Agnes is fleeing rapidly deteriorating conditions in County Cheshire, England. As the Civil War rages in the United States, cotton shipments stop, unemployment in Cheshire’s cotton mills soars, and the specter of hunger looms. Early in 1867, the food riots start in Cheshire.

 

In an effort to move people out of County Cheshire, the English government begins paying for overseas passages in an effort to move people out of the County Cheshire area. I don’t know how Agnes pays for her passage but go she does. An elderly Agnes follows the path blazed by her father and siblings all those years ago. She boards the Helvetia and sails for an unknown land and an uncertain future.

 

The women land in New York City 30 December 1867. Agnes, Mary Jane, and the two young girls must find their way through Castle Garden. Immigrants can stay at Castle Gardens if they have no other accommodations. Many immigrants do and describe parts of Castle Garden being covered with maps.
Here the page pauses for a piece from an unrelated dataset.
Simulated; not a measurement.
{"formula": "Ba3Lu2O7", "space_group": "I4/mmm", "property": "shifts of the vibrations at Γ with pressure", "method": {"name": "harmonic modes at Γ, from force constants by displacements in r²SCAN, in cells with 2% less and more volume, with the shape and atoms relaxed, in the same magnetic order", "program": "The DFT code, with our own scripts for the modes and their slopes", "known_error": "In our only test on a metal, Sb, the slope was nearly twice the measured one, while in 14 insulators without moments, half of 62 measured slopes, all under 10 cm⁻¹ per GPa, were met within 0.4."}, "notes": ["A Grüneisen parameter is −d ln ν/d ln V, and a slope is that times the frequency over the bulk modulus, both at zero pressure and 0 K.", "In our tests, two codes' Grüneisen parameters differed by up to 0.15 for lines above 170 cm⁻¹, and mostly by up to 0.4 for those from 90 to 150, and none under 90 was compared. For a line near 90 cm⁻¹ that pressure softens fast, they were −5.9 and −4.4.", "In our tests on 20 non-magnetic metals in r²SCAN, 1.5 times the k-points along each axis changed the highest line's Grüneisen parameter by 3% or less in 18, and by 10 and 14% in the other two.", "The k-points can move a metal's low modes far: in our tests a denser mesh raised one by half in one metal, and made a large imaginary one real in another.", "Wavevectors q are in the reciprocal axes of the conventional cell.", "The remaining notes are on the crystal's structure and ground state.", "r²SCAN can give a metal moments that are too large, or that the real one lacks, and can choose the wrong order."], "caution": "Some of these results are doubtful; see the notes after them.", "values": {"highest_mode_slope_cm-1_per_GPa": 10.3, "highest_mode_gruneisen_parameter": 1.98, "least_gruneisen_parameter_of_modes_from_50_cm-1": 0.6, "modes": [{"frequency_cm-1": 58, "symmetry": "Eg", "allowed_in": "Raman", "gruneisen_parameter": 1.4, "slope_cm-1_per_GPa": 0.8, "kinetic_energy_and_motion": "Ba 58%, Lu 34%"}, {"frequency_cm-1": 64, "symmetry": "Eu", "allowed_in": "infrared", "gruneisen_parameter": 4.6, "slope_cm-1_per_GPa": 2.9, "kinetic_energy_and_motion": "Ba 98%"}, {"frequency_cm-1": 92, "symmetry": "Eu", "allowed_in": "infrared", "gruneisen_parameter": 3.8, "slope_cm-1_per_GPa": 3.4, "kinetic_energy_and_motion": "Ba 50%, O 25%, Lu 25%"}, {"frequency_cm-1": 97, "symmetry": "Eg", "allowed_in": "Raman", "gruneisen_parameter": 3.5, "slope_cm-1_per_GPa": 3.3, "kinetic_energy_and_motion": "Lu 37%, Ba 37%, O 26%"}, {"frequency_cm-1": 98, "symmetry": "A2u", "allowed_in": "infrared", "gruneisen_parameter": 3.4, "slope_cm-1_per_GPa": 3.3, "kinetic_energy_and_motion": "Ba 86%"}, {"frequency_cm-1": 122, "symmetry": "A1g", "allowed_in": "Raman", "gruneisen_parameter": 2.9, "slope_cm-1_per_GPa": 3.4, "kinetic_energy_and_motion": "Ba 65%, Lu 30%"}, {"frequency_cm-1": 123, "symmetry": "A2u", "allowed_in": "infrared", "gruneisen_parameter": 2.6, "slope_cm-1_per_GPa": 3.2, "kinetic_energy_and_motion": "Ba 65%, Lu 30%"}, {"frequency_cm-1": 145, "symmetry": "A1g", "allowed_in": "Raman", "gruneisen_parameter": 1.6, "slope_cm-1_per_GPa": 2.3, "kinetic_energy_and_motion": "Lu 64%, Ba 34%"}, {"frequency_cm-1": 157, "symmetry": "Eu", "allowed_in": "infrared", "gruneisen_parameter": 1.6, "slope_cm-1_per_GPa": 2.4, "kinetic_energy_and_motion": "O 89%"}, {"frequency_cm-1": 181, "symmetry": "Eg", "allowed_in": "Raman", "gruneisen_parameter": 0.87, "slope_cm-1_per_GPa": 1.5, "kinetic_energy_and_motion": "O 84%"}, {"frequency_cm-1": 196, "symmetry": "Eu", "allowed_in": "infrared", "gruneisen_parameter": 1.31, "slope_cm-1_per_GPa": 2.5, "kinetic_energy_and_motion": "O 99%"}, {"frequency_cm-1": 197, "symmetry": "B2u", "allowed_in": "neither Raman nor infrared", "gruneisen_parameter": 1.21, "slope_cm-1_per_GPa": 2.3, "kinetic_energy_and_motion": "O 100%"}, {"frequency_cm-1": 201, "symmetry": "B1g", "allowed_in": "Raman", "gruneisen_parameter": 1.42, "slope_cm-1_per_GPa": 2.8, "kinetic_energy_and_motion": "O 100%"}, {"frequency_cm-1": 219, "symmetry": "Eg", "allowed_in": "Raman", "gruneisen_parameter": 0.75, "slope_cm-1_per_GPa": 1.6, "kinetic_energy_and_motion": "O 86%"}, {"frequency_cm-1": 220, "symmetry": "Eu", "allowed_in": "infrared", "gruneisen_parameter": 0.6, "slope_cm-1_per_GPa": 1.3, "kinetic_energy_and_motion": "O 76%, Lu 23%"}, {"frequency_cm-1": 221, "symmetry": "A2u", "allowed_in": "infrared", "gruneisen_parameter": 0.78, "slope_cm-1_per_GPa": 1.7, "kinetic_energy_and_motion": "O 77%, Lu 21%"}, {"frequency_cm-1": 271, "symmetry": "A1g", "allowed_in": "Raman", "gruneisen_parameter": 1.34, "slope_cm-1_per_GPa": 3.6, "kinetic_energy_and_motion": "O 94%"}, {"frequency_cm-1": 426, "symmetry": "A2u", "allowed_in": "infrared", "gruneisen_parameter": 1.94, "slope_cm-1_per_GPa": 8.1, "kinetic_energy_and_motion": "O 98%; stretches Lu–O"}, {"frequency_cm-1": 440, "symmetry": "A1g", "allowed_in": "Raman", "gruneisen_parameter": 1.68, "slope_cm-1_per_GPa": 7.3, "kinetic_energy_and_motion": "O 99%; stretches Lu–O"}, {"frequency_cm-1": 516, "symmetry": "A2u", "allowed_in": "infrared", "gruneisen_parameter": 1.56, "slope_cm-1_per_GPa": 7.9, "kinetic_energy_and_motion": "O 99%; stretches Lu–O"}, {"frequency_cm-1": 518, "symmetry": "Eg", "allowed_in": "Raman", "gruneisen_parameter": 2.12, "slope_cm-1_per_GPa": 10.8, "kinetic_energy_and_motion": "O 96%; stretches Lu–O"}, {"frequency_cm-1": 529, "symmetry": "Eu", "allowed_in": "infrared", "gruneisen_parameter": 1.98, "slope_cm-1_per_GPa": 10.3, "kinetic_energy_and_motion": "O 96%; stretches Lu–O"}], "bulk_modulus_GPa": 102, "percent_change_of_axes_for_1_percent_of_volume": {"a": 0.34, "c": 0.32}}, "structure": {"cell": {"a": 4.283, "c": 21.842}, "sites": [["Ba", "2a", 0, 0, 0], ["Ba", "4e", 0, 0, 0.1843], ["Lu", "4e", 0, 0, 0.4019], ["O", "2b", 0, 0, 0.5], ["O", "4e", 0, 0, 0.3031], ["O", "8g", 0, 0.5, 0.0976]], "relaxed_in": "r²SCAN", "starting_structure": "a calculated one from the Alexandria database"}, "ground_state": {"method": "r²SCAN", "program": "dft", "energy_above_hull_meV_per_atom": 71, "magnetic_order": "ferromagnetic", "kind_of_order_is_decided_in_this_method": false}, "notes_on_the_results": {"notes": ["If it's really a metal, free electrons largely hide the infrared lines.", "Its harmonic spectrum, by frozen waves, has a mode of 56i cm⁻¹ at q = (1/2, 1/2, 0), so the crystal may distort at 0 K, and all of this is for the undistorted structure. r²SCAN can invent an imaginary mode in a magnetic metal: in our test it gave a stable ferromagnet (hcp Co) a large one, in two programs.", "The remaining notes are on the crystal's structure and ground state.", "The magnetic order is undecided, since the lowest states are too close to rank with confidence.", "Its largest moments lie on anions, and r²SCAN could have missed a gap that needs a distortion, or an order of the orbitals or charges.", "The crystal's carriers and moments are those of holes in its anions' p bands. A functional without exact exchange spreads such holes too far, and so can a hybrid on the same symmetric structure. A real crystal would probably trap them, on single anions or in bonds between two, and not be a magnetic metal."]}, "run_times": {"this_property": ["r²SCAN relaxation in a fixed cell, 5 runs (12 atoms, 512 k-points, spin-polarised): from 21 s (2 steps) to 39 s (5 steps) on 16 vCPUs (AMD EPYC), summing to 2.4 min.", "r²SCAN finite-difference Γ-point phonons with their ground state, 3 runs (12 atoms, 512 k-points, spin-polarised): 11 to 23 min each on 16 vCPUs, summing to 45 min.", "Together these used 13 vCPU-hours."]}}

They explain that agents list your options for going west and tell you the costs. Immigrants also describe the high walls that prevent the predators of New York from gaining access to unsuspecting immigrants with an eye toward stripping them of anything of value. The scene must have been dizzying for a woman of 61 with her daughter and granddaughters in tow.

 

The next time we find these women, they are in Randolph County, Illinois. About three month’s after the women arrive, Agnes’ daughter marries her first cousin—George D. McKee. And for a time, George offers them love and safety, but it is short lived. George’s health begins to fail as a result of his service in the Civil War. He dies suddenly on 16 January 1870.

 

Agnes, her daughter, and grandchildren are again adrift. The 1870 census shows them living in Galum, Perry County, Illinois—one county over from the McKee family in Randolph County. They are living on George’s farm, most likely in relative poverty. By this time, Agnes is in her late sixties.

 

Agnes does not appear on the 1880 census. She appears to die between 1870 and 1880…a stranger in a strange land. I’ve found no record of Agnes’ death or burial. She is perhaps buried on the Galum farm where she lived or perhaps with her father Alexander on land owned by her brother Joseph McKee.